Ideally we should change it to '{/}' so it would be more consistent with the representations of empty containers of the other built-in container types (e.g. repr([]) returns '[]' rather than 'list()'), but then it will break a lot of existing code, particularly tests with expected output of an empty set.

saaketp · December 6, 2024, 1:37am

It will break some code, but I doubt a lot of code would be comparing repr of set instead of directly comparing the value (s ==set()) or len or bool.

blhsing · December 6, 2024, 1:41am

It will break a lot of doctests for sure, where representations of objects are used as expected output.

Rosuav · December 6, 2024, 2:19am

That’s a fair point, but IMO not enough to block the change. If we never wanted ANY output of ANY program to change, we’d never be able to improve anything. I don’t have ancient Pythons to test on, but my reading of the relevant documents suggests that the {1,2,3} syntax wasn’t originally part of sets, and therefore the repr would have changed when that came in.

blhsing · December 6, 2024, 2:33am

Yeah, but Python isn’t in ancient times anymore. There is a lot more Python code out there that may be potentially affected with any breaking change so we should weigh the benefit vs cost more carefully.

I think the main point of introducing a {/} literal is to make writing an empty set easier and to produce leaner bytecode. Aligning the representation of an empty set to the new literal sounds nice but is not a must, especially when you consider that we would have to maintain two versions of doctests enclosed in conditional statements of if sys.version_info < ...: until the current Python versions are no longer supported in a rather distant future. This applies to even new code we write.

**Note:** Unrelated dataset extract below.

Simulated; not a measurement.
{"series": "Thermal ALD on IrAl(110) from IrF6", "what_changes": "the co-reactant", "about": "These values are gathered from the members' own records, and the series may have further members that aren't given here. A pair of members is compared in the methods that have both. The methods disagree on it if two put it in opposite orders, each by more than any stated margin, and it's otherwise too close to tell if one is within that margin. Signs are counted likewise. A percentage is null where the mean size is within the margin. Agreement between methods doesn't show that they're right.", "quantities": [{"quantity": "the lowest temperature at which the film grows, limited or not, in K", "methods_and_checks": ["Our own mean-field simulations of thermal ALD on one face of the film, every 25 °C from 50 to 650 °C, with rate constants from plane-wave DFT: rev-vdW-DF2's structures and vibrations, and each functional's single points. Doses are 10 Pa of the precursor for 2 s and 100 Pa of each co-reactant for 10 s. optB88-vdW is close kin to rev-vdW-DF2, and RPBE has no dispersion, which can give a molecule a false barrier to landing. The model has only the film's own surface and buries free carbon only where a quantity says so, so it can miss the decomposition that ends a real window. It assumes that by-products never return, so that an uphill cycle can run, that a dose of Si or B limits itself, and that just one layer of a compound film can react in a cycle, and mixes freely. It also assumes that H and a co-reactant's own species don't crowd the precursor's, though in DFT's layers they do. Many windows rest on that, so a note gives rev-vdW-DF2's value with shared crowding where it differs. Each cycle has its own list of steps, whose choice can change a carbon-bearing precursor's growth hundreds of times, and decide whether there is any. A full layer can jam, since a step's products need their whole size in it, which can give a false lack of growth. Growth can be very sensitive to those sizes: making one residue 7% smaller cut one cycle's a hundredfold, and giving fragments that differ only in H their own sizes, in place of one, moved some onsets by over 200 K, in several functionals alike. Growth counts as the film's where it's near its composition, the precursor doesn't go on depositing with its residues, and no one foreign solid stays favoured, with over one atom a nm² of its foreign elements on the face, through all the doses (in unlimited growth, the precursor's). One usually is after some dose, so a real film may be impure. All four functionals put every checked deposition from a halide, a carbonyl or RuO4 too far uphill, by about half of its enthalpy's mean size, so a lack of growth, or etching, may be false even where they agree. This model missed our pass mark against published processes (70% of each outcome right, and temperatures within 50 K, better than guessing their median and 75% in order). So did an earlier version, whose cases guided its changes. It ran at its own doses, on flat faces, and is fitted to no case, but wasn't built blind to any. Growth counted, self-limited or not, at any temperature that the paper tried, unless one foreign solid stayed favoured. The figures are rev-vdW-DF2's. Its new cases are too few for a pass. Of 6 processes that grew the metal, it grew it in 3, but all of those are just old cases with one more dose. In 6 that grew an oxide or a nitride, it grew no metal, but nothing else either. For 7 precursors, its temperatures of decomposition were a mean 226 K from the published ones (43% of the absolute temperature; +162 K with its sign), or 123 K (24%; +37 K) if their carbon can become graphite, against 85 K for guessing their median. Many of the published ones are only upper bounds, and one is disputed. On the old cases, which are no test of the changes, it grew the metal in 19 of the 24 that did (RPBE in 4, and rev-vdW-DF2 in 1 if every adsorbate crowds every other), and wrongly in 3 of the 11 that didn't. It was off by 78 K (16%; +58 K) in 18 lowest reported temperatures of growth, against 47 K for guessing, and by 267 K (50%; +255 K) in 8 of decomposition, or 126 K (24%; +37 K) with graphite, against 86 K. Temperatures outside 50 to 650 °C count as those ends, and without graphite 9 of the 15 precursors didn't decompose below 650 °C. Most of the processes that grew the metal burn the ligands of Ru, Rh or Ir, and none confirms the model's growth from a chloride, or of a silicide or an aluminide."], "members": [{"member": "Al(C2H5)3", "note": "None up to 923 K in rev-vdW-DF2, r²SCAN+rVV10, optB88-vdW and RPBE. The cycles already deposit from 673 K in rev-vdW-DF2 (solid C) and 798 K in r²SCAN+rVV10 (solid C), and only the favouring of that solid keeps this from counting. How much of it would form wasn't calculated. AlF3 leaves as fast as its vapour pressure in the model allows at 375 to 475 °C in rev-vdW-DF2; 500 to 650 °C in r²SCAN+rVV10; 400 to 450 °C in optB88-vdW; 150 °C in RPBE. That rate is an upper bound, and the pressure can be several powers of ten off, so any etching, onset or end of growth there is unsure. At 400 °C in optB88-vdW, where no growth is given, Ir starts to deposit within 200 more cycles, though perhaps not as the pure film. A functional was run so long at one temperature at most, so growth may start late at others too. At 375 to 400 °C in rev-vdW-DF2 the cycles don't settle, but swing, and their mean is given. Such swings need the model's uniform layer, and may not be real. In rev-vdW-DF2 at 375 °C a dose converts or removes nearly all of the main solid in the one layer within reach, so with a deeper reach it might go on. Near or below the simulated amounts of F*, DFT's layers rebuild the face or react, so their saturation is unsure, and a real face may go on reacting."}, {"member": "Al(CH3)2Cl and then H2", "note": "With shared crowding, none. The cycles already deposit from 573 K in RPBE (solid C), and only the favouring of that solid keeps this from counting. How much of it would form wasn't calculated. At 400 °C rev-vdW-DF2 favours solid AlF3 after IrF6, by 1.64 eV an atom; and C after Al(CH3)2Cl, by 2.76 eV an atom. The model keeps such atoms on top, for another dose to remove, so a real film may be less pure, or that solid. AlF or AlF3 or IrF4 leaves as fast as its vapour pressure in the model allows at 375 to 475 °C in rev-vdW-DF2; 50 to 75 and 450 to 650 °C in r²SCAN+rVV10; 50 and 425 to 550 °C in optB88-vdW; 150 to 200 °C in RPBE. That rate is an upper bound, and the pressure can be several powers of ten off, so any etching, onset or end of growth there is unsure. At 350 °C in rev-vdW-DF2; 375 to 400 °C in r²SCAN+rVV10; 325 to 400 °C in optB88-vdW the cycles don't settle, but swing, and their mean is given. Such swings need the model's uniform layer, and may not be real. In rev-vdW-DF2 at 350 °C a dose converts or removes nearly all of the main solid in the one layer within reach, so with a deeper reach it might go on. Near or below the simulated amounts of CH* and F*, DFT's layers rebuild the face or react, so their saturation is unsure, and a real face may go on reacting.", "rev-vdW-DF2": 648.0, "r²SCAN+rVV10": 698.0, "optB88-vdW": 673.0, "RPBE": 623.0}, {"member": "Al(CH3)3", "note": "None up to 923 K in rev-vdW-DF2, r²SCAN+rVV10, optB88-vdW and RPBE. AlF3 leaves as fast as its vapour pressure in the model allows at 375 °C in rev-vdW-DF2; 500 to 575 °C in r²SCAN+rVV10; 400 to 425 °C in optB88-vdW; 150 °C in RPBE. That rate is an upper bound, and the pressure can be several powers of ten off, so any etching, onset or end of growth there is unsure. Near or below the simulated amounts of CH*, C* and F*, DFT's layers rebuild the face or react, so their saturation is unsure, and a real face may go on reacting."}, {"member": "Al(CH3)3 and then H2", "note": "With shared crowding, none. At 375 °C rev-vdW-DF2 favours solid AlF3 after IrF6, by 1.67 eV an atom; and C after Al(CH3)3, by 2.77 eV an atom. The model keeps such atoms on top, for another dose to remove, so a real film may be less pure, or that solid. No calculated solid limits how fast AlHF2 can leave, so that volatility is assumed. AlF or AlF3 or IrF4 leaves as fast as its vapour pressure in the model allows at 375 to 475 °C in rev-vdW-DF2; 50 to 75 and 475 to 650 °C in r²SCAN+rVV10; 50 and 425 to 550 °C in optB88-vdW; 150 to 200 °C in RPBE. That rate is an upper bound, and the pressure can be several powers of ten off, so any etching, onset or end of growth there is unsure. At 325 to 350 °C in rev-vdW-DF2; 350 to 400 °C in r²SCAN+rVV10; 350 to 400 °C in optB88-vdW the cycles don't settle, but swing, and their mean is given. Such swings need the model's uniform layer, and may not be real. In rev-vdW-DF2 at 350 °C a dose converts or removes nearly all of the main solid in the one layer within reach, so with a deeper reach it might go on. Near or below the simulated amounts of CH* and F*, DFT's layers rebuild the face or react, so their saturation is unsure, and a real face may go on reacting.", "rev-vdW-DF2": 648.0, "r²SCAN+rVV10": 723.0, "optB88-vdW": 673.0, "RPBE": 748.0}, {"member": "Al(N(CH3)2)3 and then H2", "note": "None up to 923 K in RPBE. With shared crowding, 648 K. At 400 °C rev-vdW-DF2 favours solid AlF3 after IrF6, by 0.67 eV an atom. The model keeps such atoms on top, for another dose to remove, so a real film may be less pure, or that solid. AlF3 or IrF4 leaves as fast as its vapour pressure in the model allows at 375 to 500 °C in rev-vdW-DF2; 50 to 75 and 500 to 650 °C in r²SCAN+rVV10; 50 and 400 to 550 °C in optB88-vdW; 150 to 175 °C in RPBE. That rate is an upper bound, and the pressure can be several powers of ten off, so any etching, onset or end of growth there is unsure. In rev-vdW-DF2 at 400 °C a dose converts or removes nearly all of the main solid in the one layer within reach, so with a deeper reach it might go on. Near or below the simulated amounts of F*, DFT's layers rebuild the face or react, so their saturation is unsure, and a real face may go on reacting.", "rev-vdW-DF2": 673.0, "r²SCAN+rVV10": 773.0, "optB88-vdW": 698.0}, {"member": "AlCl3 and then H2", "note": "None up to 923 K in rev-vdW-DF2, r²SCAN+rVV10, optB88-vdW and RPBE. AlF3 or IrF4 leaves as fast as its vapour pressure in the model allows at 375 °C in rev-vdW-DF2; 50 to 75 and 500 to 525 °C in r²SCAN+rVV10; 50 and 425 °C in optB88-vdW; 150 °C in RPBE. That rate is an upper bound, and the pressure can be several powers of ten off, so any etching, onset or end of growth there is unsure. Near or below the simulated amounts of Cl* and F*, DFT's layers rebuild the face or react, so their saturation is unsure, and a real face may go on reacting."}, {"member": "AlH(CH3)2", "note": "None up to 923 K in rev-vdW-DF2, r²SCAN+rVV10, optB88-vdW and RPBE. The cycles already deposit from 748 K in RPBE (solid C), and only the favouring of that solid keeps this from counting. How much of it would form wasn't calculated. No calculated solid limits how fast AlHF2 can leave, so that volatility is assumed. AlF or AlF3 or IrF4 leaves as fast as its vapour pressure in the model allows at 375 to 500 °C in rev-vdW-DF2; 50 to 75 and 500 to 650 °C in r²SCAN+rVV10; 50 and 400 to 550 °C in optB88-vdW; 150 to 200 °C in RPBE. That rate is an upper bound, and the pressure can be several powers of ten off, so any etching, onset or end of growth there is unsure. In rev-vdW-DF2 at 375 to 400 °C a dose converts or removes nearly all of the main solid in the one layer within reach, so with a deeper reach it might go on. Near or below the simulated amounts of CH*, C* and F*, DFT's layers rebuild the face or react, so their saturation is unsure, and a real face may go on reacting."}, {"member": "AlH3(N(CH3)3)", "note": "None up to 923 K in rev-vdW-DF2, r²SCAN+rVV10, optB88-vdW and RPBE. The cycles already deposit from 473 K in r²SCAN+rVV10 (solid C), and only the favouring of that solid keeps this from counting. How much of it would form wasn't calculated. No calculated solid limits how fast AlHF2 can leave, so that volatility is assumed. AlF or AlF3 leaves as fast as its vapour pressure in the model allows at 375 to 500 °C in rev-vdW-DF2; 500 to 650 °C in r²SCAN+rVV10; 425 to 550 °C in optB88-vdW; 150 to 225 °C in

For example, the following doctest:

def f():
    '''The set constructor should return an empty set when given an empty list.

    >>> set([])
    set()
    '''

if __name__ == "__main__":
    import doctest
    doctest.testmod()

would then have to be refactored into:

import sys

if sys.version_info < (3, 15):
    def f():
        '''The set constructor should return an empty set when given an empty list.

        >>> set([])
        set()
        '''
else:
    def f():
        '''The set constructor should return an empty set when given an empty list.

        >>> set([])
        {/}
        '''

if __name__ == "__main__":
    import doctest
    doctest.testmod()

And that looks like a maintenance nightmare for a larger test.

effigies · December 6, 2024, 3:59am

I really don’t think most people would decide that the best way to handle a repr change breaking their doctest is to duplicate their function definitions. In many projects, doctests are run against the latest supported Python to make sure that the docs aren’t wrong, not to test that the results are correct across Python versions, so the result would just be update when you make the switch to a version that uses the new repr.

If you do run doctests across a spread of dependencies, you’ll generally decide whether to skip or to do the standard trick.

>>> some_expr == expected_result
True

Also, doctests are not set in stone. Your test runner can do some interesting things. sphinx.ext.doctest has :skipif: and :pyversion: directives to help deal with cases where only certain Python versions produce the desired outputs. pytest-doctestplus has .. doctest-requires: to handle missing dependencies, and a FLOAT_CMP directive that evaluates the expected text and compares it to the expression result.

I think we could probably extend some of these ideas to make the transition easier for people, if this change was adopted.

jamestwebber · December 6, 2024, 4:02am

Honestly I’d be surprised if there are a ton of doctests that are testing for an empty set as the return value.

Rosuav · December 6, 2024, 4:04am

Maybe, but I can imagine plenty of non-trivial functions that could return sets, and would need to return empty sets in certain circumstances. For example, “gather all user IDs matching these criteria” or “find the commonality between X and Y” (which would, as its final step, do a set intersection) etc.

But those sorts of tests are more likely to be proper unit tests, not doctests.

jamestwebber · December 6, 2024, 4:13am

They do exist, but a GitHub search for “/>>> .+\nset\(\)/ language:Python” gives me a shockingly low number of hits (61 files!). It’s possible the search is failing on the regex though.